The following summary of the Charleston Conference was written by Sylvia Miller from the University of North Carolina Press, and author of “Publishing the Long Civil Rights Movement” blog. It is reposted with permission
Trains and battleships were two of the most telling metaphors that presenters at last week’s Charleston Conference used in their attempt to describe the strength, speed, and scariness of the changes currently taking place in academic librarianship and scholarly publishing. The news media and press outlets that focus on education and publishing seem to regard 2009 as a tipping point for public acceptance and business success of e-books. The speakers at this conference attended by 1,000 academic librarians and scholarly publishers clearly recognized that this enormous change is upon us.
In a talk entitled “I Hear the Train A Comin'” Kevin Guthrie, President of Ithaka, asked, “When the tracks and the cars come up to everyone’s door, what happens to the beautiful old train station?” He was of course referring to the impact of the Web on libraries, many of which may no longer be needed as physical repositories of content duplicated down the street, across town, and online.
Responding to this year’s conference theme “Necessity Is the Mother of Invention,” several speakers urged librarians to act quickly and strongly for positive change. Ivy Anderson of the California Digital Library said that reorienting libraries toward the future was “like turning a battleship around.” In an inspiring keynote speech, David Lankes of the Information Institute of Syracuse memorably referred to the dubious efficacy of “conducting exit interviews on the deck of the Titanic”!
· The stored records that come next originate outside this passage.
{"formula": "surface reaction cyclo[C(CHCH2)CCCHCH](ads) → cyclo[C(CHCH)CCCHCH](ads) + H(ads) on Ru(10-15)", "xc": "RPBE//rev-vdW-DF2", "ETS − EIS, with the adsorbed reactant as initial state [eV]": 1.00}
{"formula": "surface reaction HF(ads) → F(ads) + H(ads) on Mo(321)", "xc": "optB88-vdW//rev-vdW-DF2", "remark": "the same calculation in rev-vdW-DF2 missed its lab check", "ETS − EIS, with the adsorbed reactant as initial state [eV]": 0.12, "apparent activation barrier, referenced to the gas-phase reactant [eV]": -0.44}
{"formula": "RhCl(PF3)2* decomposition to RhCl(PF3)* + PF3* on an Si-terminated MnP-type RhSi(011) slab with axes labelled so that b < a < c", "xc": "optB88-vdW//rev-vdW-DF2", "remark": "the same calculation in rev-vdW-DF2 missed its lab check; it probably has a faster way to split", "ETS − EIS, with the adsorbed reactant as initial state [eV]": 0.77, "apparent activation barrier, referenced to the gas-phase reactant [eV]": -3.11}
{"formula": "formation of adsorbed Cp and SiH3 from adsorbed cyclo[CH(SiH3)CHCHCHCH] on silicon-terminated hexagonal MoSi2(10-11)", "xc": "r2SCAN+rVV10//rev-vdW-DF2", "remark": "the same calculation in rev-vdW-DF2 missed its lab check; the surface itself rearranges", "ETS − EIS, with the adsorbed reactant as initial state [eV]": 1.58, "apparent activation barrier, referenced to the gas-phase reactant [eV]": 0.22}
{"formula": "cyclo[CH(SiCl)CHCHCHCH]* → cyclo[CH(Si)CHCHCHCH]* + Cl* on the Si-terminated (10-12) surface of TaSi2", "xc": "optB88-vdW//rev-vdW-DF2", "remark": "the same calculation in rev-vdW-DF2 missed its lab check", "ETS − EIS, with the adsorbed reactant as initial state [eV]": 0.44}
{"formula": "decomposition SiF2N(CH3)2* → SiFN(CH3)2* + F* over Ni-terminated δ-Ni2Si(100), indexed with b < a < c", "xc": "RPBE//rev-vdW-DF2", "ETS − EIS, with the adsorbed reactant as initial state [eV]": 1.20}
{"formula": "splitting of adsorbed CH3NCH2 into adsorbed CH3NCH and one hydrogen adatom on the nitrogen-terminated (10-11) plane of epsilon-phase TaN", "xc": "r2SCAN+rVV10//rev-vdW-DF2", "remark": "the same calculation in rev-vdW-DF2 missed its lab check", "ETS − EIS, with the adsorbed reactant as initial state [eV]": 0.53, "apparent activation barrier, referenced to the gas-phase reactant [eV]": -3.05}
{"formula": "splitting of surface-bound BO into adsorbed boron and oxygen atoms on Al/Sc-terminated Al3Sc(111)", "xc": "rev-vdW-DF2", "remark": "this method missed its lab check; the saddle has no imaginary mode on a rigid slab; the surface itself rearranges", "ETS − EIS, with the adsorbed reactant as initial state [eV]": 0.53}
{"formula": "decomposition of adsorbed Mo(NH3)F4 to adsorbed MoF4 and NH3 over the Mo/N-terminated (001) surface of β-Mo2N", "xc": "rev-vdW-DF2", "remark": "this method missed its lab check; the barrier may be too low, as DFT didn't follow the whole path", "ETS − EIS, with the adsorbed reactant as initial state [eV]": 0.97}
{"formula": "surface reaction CH3CH2C_ads → CH3CHC_ads + H_ads on CoSi(100), Co/Si termination", "xc": "rev-vdW-DF2", "remark": "this method missed its lab check", "ETS − EIS, with the adsorbed reactant as initial state [eV]": 0.73}
{"formula": "reaction CO* → C* + O* on Al/Ni-terminated NiAl(110) precovered with 8.5 CO per nm²", "case": "0.94 nm² of surface per periodic cell", "xc": "optB88-vdW//rev-vdW-DF2", "remark": "the same calculation in rev-vdW-DF2 missed its lab check on clean surfaces' barriers; the barrier may be too high, as the path starts above the reactants' lowest state; the saddle has no imaginary mode on a rigid slab; the surface itself rearranges; the saddle is mainly another motion than the bond's breaking", "ETS − EIS, with the adsorbed reactant as initial state [eV]": 1.73, "apparent activation barrier, referenced to the gas-phase reactant [eV]": 1.35, "transition-state energy relative to that on the clean surface, both referenced to the gas phase [eV]": 1.05}
{"formula": "the reaction CH2NH* → CH2N* + H* on Al-terminated Al3Ta(110)", "xc": "optB88-vdW//rev-vdW-DF2", "remark": "the same calculation in rev-vdW-DF2 missed its lab check", "ETS − EIS, with the adsorbed reactant as initial state [eV]": 1.30, "apparent activation barrier, referenced to the gas-phase reactant [eV]": -0.28}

Simulation summary

Crystal	System	Method	Remark	r(Ru-H) [Å]	d_min(Ru–Ru) [Å]	Largest bonded Ru–Ru distance [Å]	Ru–As(ads) bond length [Å]
bare Ru(0001)	surface Ru atom (bonded to H and 9 Ru, and to As of the adsorbate; 0.1 Å above the adsorbate-free surface's top heavy atom; one of 3 alike) beside reacted AsH3 (split into As (on Ru) and 3 × H (on Ru)), coverage 0.99 per nm²	r2SCAN+rVV10	other products may be lower	1.83	2.61	2.81	2.42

First-principles data

formula  symmetry  method  calculated band gap [eV]  experiment
OsB4  P42/nmc  r2SCAN  2.11  -
PbHfGeO5  P-1  HSE06  4.55  -
CsNiPb4  I4/mcm, #140  r2SCAN  0.00  -
AlS  P63/mmc  r2SCAN  1.90  -
NiAs-type MgS  P6_3/mmc, #194  DD-r2SCANH  5.33  -
Pa3Ge  Pm-3m  PBEsol  0.00  -
MoO2F2  R32, #155  r2SCAN  3.82  -
Fe4B6O13  I-42m, #121  HSE06  3.56  -
Hg2CdZnSe4  I-42m  HSE06  0.78  -
InAl2BiSb2  Imm2, #44  HSE06  0.81  -
zinc-blende CdSe  F-43m, #216  HSE06  1.47  band gap = 1.7 eV (zincblende, 300 K)
rhombohedral BiAlO3  -  DD-RSH-CAM with spin-orbit coupling  4.28  -
Ca3MgB8O16  P2_1, #4  HSE06  7.80  -
ZnSnSbP  Cc  an optimally tuned hybrid with spin-orbit coupling  0.82  -
KHgSbTe3  P21/c  r2SCAN  1.27  -
Li2PbMg3O6  C2/m, #12  HSE06  3.54  -
ordered PbHf0.25Ti0.75O3  R-3m, #166  HSE06  0.00  -
CuAlS2  Pmc21  an optimally tuned hybrid with spin-orbit coupling  3.32  CuAlS2 (chalcopyrite, I-42d): band gap = 3.5 eV (direct)
LiAg2SbSeS3  P21/c  DD-r2SCANH with spin-orbit coupling  2.10  -
Na3Li2Cu3Ti4O12  C2/m, #12  r2SCAN+U  2.16  -
ordered AuIn0.5Ga0.5Te2  Pccm, #49  HSE06  1.22  -
GdLuO3  Pba2, #32  HSE06  5.27  -
Ba3LaSi4  Pmm2, #25  r2SCAN  0.00  -
Ga2AlAs3  Cmc2_1, #36  HSEsol  1.77  -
Simulation summary

| formula | space group | system | functional | remark | result |
|---|---|---|---|---|---|
| Zn2LiSbSe4 | I-42m | - | MACE-MPA-0 (machine-learned potential) | - | c11 47.48 GPa; c12 31.06 GPa; c13 30.34 GPa; c33 52.75 GPa; c44 -5.51 GPa |
| PdCo2GeSi2 | P4/mmm | - | MACE-MPA-0 (machine-learned potential) | doubtful: it relaxed to a cell whose proportions differ from the given one's by over 8% | c11 292.2 GPa; c12 149.9 GPa; c13 164.7 GPa; c33 263.7 GPa; c44 -9.18 GPa |
| HfW2S8 | P-3m1 | - | PET-OMAD-S+D3(BJ) (machine-learned potential) | - | c11 70.83 GPa; c12 64.53 GPa; c13 22.75 GPa; c33 29.69 GPa; c44 14.56 GPa |
| In2ZnGeO6 | P-3m1 | - | SevenNet-l3i5+D3(BJ) (machine-learned potential) | doubtful: the cell is unstable against strain in DFT | c11 155.7 GPa; c12 114.5 GPa; c13 37.98 GPa; c33 60.62 GPa; c44 -16.29 GPa |
| Li7Pt | Fm-3m | - | SevenNet-l3i5 (machine-learned potential) | - | c11 17.47 GPa; c12 19.72 GPa; c44 16.45 GPa |
| BiNbO4 | I41/a | - | CHGNet 0.3.0 (machine-learned potential) | doubtful: the cell is unstable against strain in DFT | c11 171.2 GPa; c12 102.3 GPa; c13 80.74 GPa; c33 154.8 GPa; c44 30.76 GPa |
| CdBaNaP | P4/nmm | - | DFT-r2SCAN | doubtful: the cell is unstable against strain in DFT | c11 22.08 GPa; c12 40.06 GPa; c13 16.70 GPa; c33 29.71 GPa; c44 1.86 GPa |
| CuCsBr2I | I4/mmm | - | GAM | doubtful: the cell is unstable against strain in DFT | c11 19.35 GPa; c12 8.44 GPa; c13 4.61 GPa; c33 21.62 GPa; c44 -1.02 GPa |
| CuPdPtCo | F-43m | - | EAM (force field) | - | c11 169.1 GPa; c12 181.8 GPa; c44 87.53 GPa |
| NbCoPtAl | F-43m | - | MACE-MPA-0 (machine-learned potential) | - | c11 151.7 GPa; c12 225.1 GPa; c44 -11.93 GPa |
| vanadium disulfide (VS2) | P4_2/mnm | - | DFT-r2SCAN | doubtful: the cell is unstable against strain in DFT | c11 79.95 GPa; c12 178.0 GPa; c13 62.26 GPa; c33 184.5 GPa; c44 74.55 GPa |
| CdBaNaAs | P4/nmm | in the unit cell of NaBaCdSb | DFT-PBEsol | - | c11 25.10 GPa; c12 19.66 GPa; c13 9.47 GPa; c33 22.15 GPa; c44 7.11 GPa |
| Sn2Tl4FeSc2 | I4/mmm | - | DFT-PBEsol | doubtful: the cell is unstable against strain in DFT | c11 93.36 GPa; c12 32.21 GPa; c13 44.48 GPa; c33 109.4 GPa; c44 -26.26 GPa |
| Ca4As2ClI | R-3m | R-3m order with 20% unlike pairs | MACE-MPA-0 (machine-learned potential) | - | c11 54.73 GPa; c12 37.11 GPa; c13 13.46 GPa; c33 36.03 GPa; c44 10.79 GPa; frequency of the highest optical mode at Γ in the computed cell 264.6 1/cm |
| Ga2Hf6Ge | P4/mmm | - | MACE-MPA-0 (machine-learned potential) | - | c11 194.8 GPa; c12 35.00 GPa; c13 66.62 GPa; c33 152.7 GPa; c44 5.65 GPa |
| ScTaN2O | P4mm | at 10 GPa | DFT-PBEsol | - | c11 310.7 GPa; c12 108.9 GPa; c13 136.2 GPa; c33 177.3 GPa; c44 -34.44 GPa |
| NiMnTe2O8 | P-3m1 | - | DFT-r2SCAN | doubtful: the cell is unstable against strain in DFT | c11 132.8 GPa; c12 180.9 GPa; c13 58.68 GPa; c33 201.1 GPa; c44 18.41 GPa |
| Sn12Cu2LaSr | I4/mmm | - | PET-OMAD-S (machine-learned potential) | - | c11 78.78 GPa; c12 34.21 GPa; c13 37.20 GPa; c33 87.09 GPa; c44 -3.73 GPa |
| Cu5Ni4Ti | P4/mmm | - | PET-OMat-S (machine-learned potential) | - | c11 143.9 GPa; c12 176.2 GPa; c13 155.9 GPa; c33 171.8 GPa; c44 106.3 GPa |
| LaN2 | Fm-3m | - | DFT-PBEsol | doubtful: the cell is unstable against strain in DFT | c11 21.08 GPa; c12 151.5 GPa; c44 33.66 GPa |
| Li4Ag3 | I4/mmm | - | PET-OMAD-S (machine-learned potential) | - | c11 40.13 GPa; c12 42.25 GPa; c13 31.25 GPa; c33 46.65 GPa; c44 28.03 GPa |
| SnBa3O5 | P-43m | - | DFT-HSE06 | doubtful: the cell is unstable against strain in DFT | c11 94.86 GPa; c12 74.16 GPa; c44 -11.25 GPa |
| PbHgS2 | P-4m2 | - | MACE-MPA-0 (machine-learned potential) | - | c11 43.94 GPa; c12 26.57 GPa; c13 31.43 GPa; c33 40.90 GPa; c44 -20.25 GPa |
| In5Zr4Zn | P4/mmm | - | PET-OMAD-S (machine-learned potential) | - | c11 133.6 GPa; c12 56.56 GPa; c13 81.77 GPa; c33 90.71 GPa; c44 -72.55 GPa |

Calculated properties

Task: estimate the r2SCAN meta-GGA result for the (11-20) facet of In3Zr2Sc3 (space group P63/mcm, #193).
Answer: γ_surf 1.4 J m-2

Q: What does r2SCAN meta-GGA give for the (11-3) surface of Ca2ScSbO6 (space group P21/c)?
A: The γ_surf is 1.5 J m-2.

Q: What does r²SCAN+rVV10 give for the (2 0 1) facet of Sn4TiO10 (space group P-421m, #113)?
A: The γ_surf is 1.7 J m-2.

Task: estimate the r²SCAN+U result for the (0001) facet of Ni3Mg2O8 (space group R-3m, #166) (no spin).
Answer: γ_surf 1.2 J m-2

Q: What does r2SCAN meta-GGA give for the (10-10) facet of Ga2Fe6B (space group P-62m, #189)?
A: The γ_surf is 1.8 J m-2.

Q: What does r2SCAN meta-GGA give for the (1 0 0) facet of Ga2Sr3P4 (space group C2/c, #15)?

Lankes urged librarians to recognize their mission “to improve society through facilitating knowledge creation in their communities” and become innovative, proactive leaders. When I described the speech to a colleague here at UNC Press, she immediately said, “That could also apply to publishers!” I told her that in fact the first audience member to comment during the Q&A session said exactly that. In another plenary speech, Douglas Armato of the University of Minnesota Press concluded, speaking of libraries and publishers, “If we’re not dealing with this evolution together, we should be.”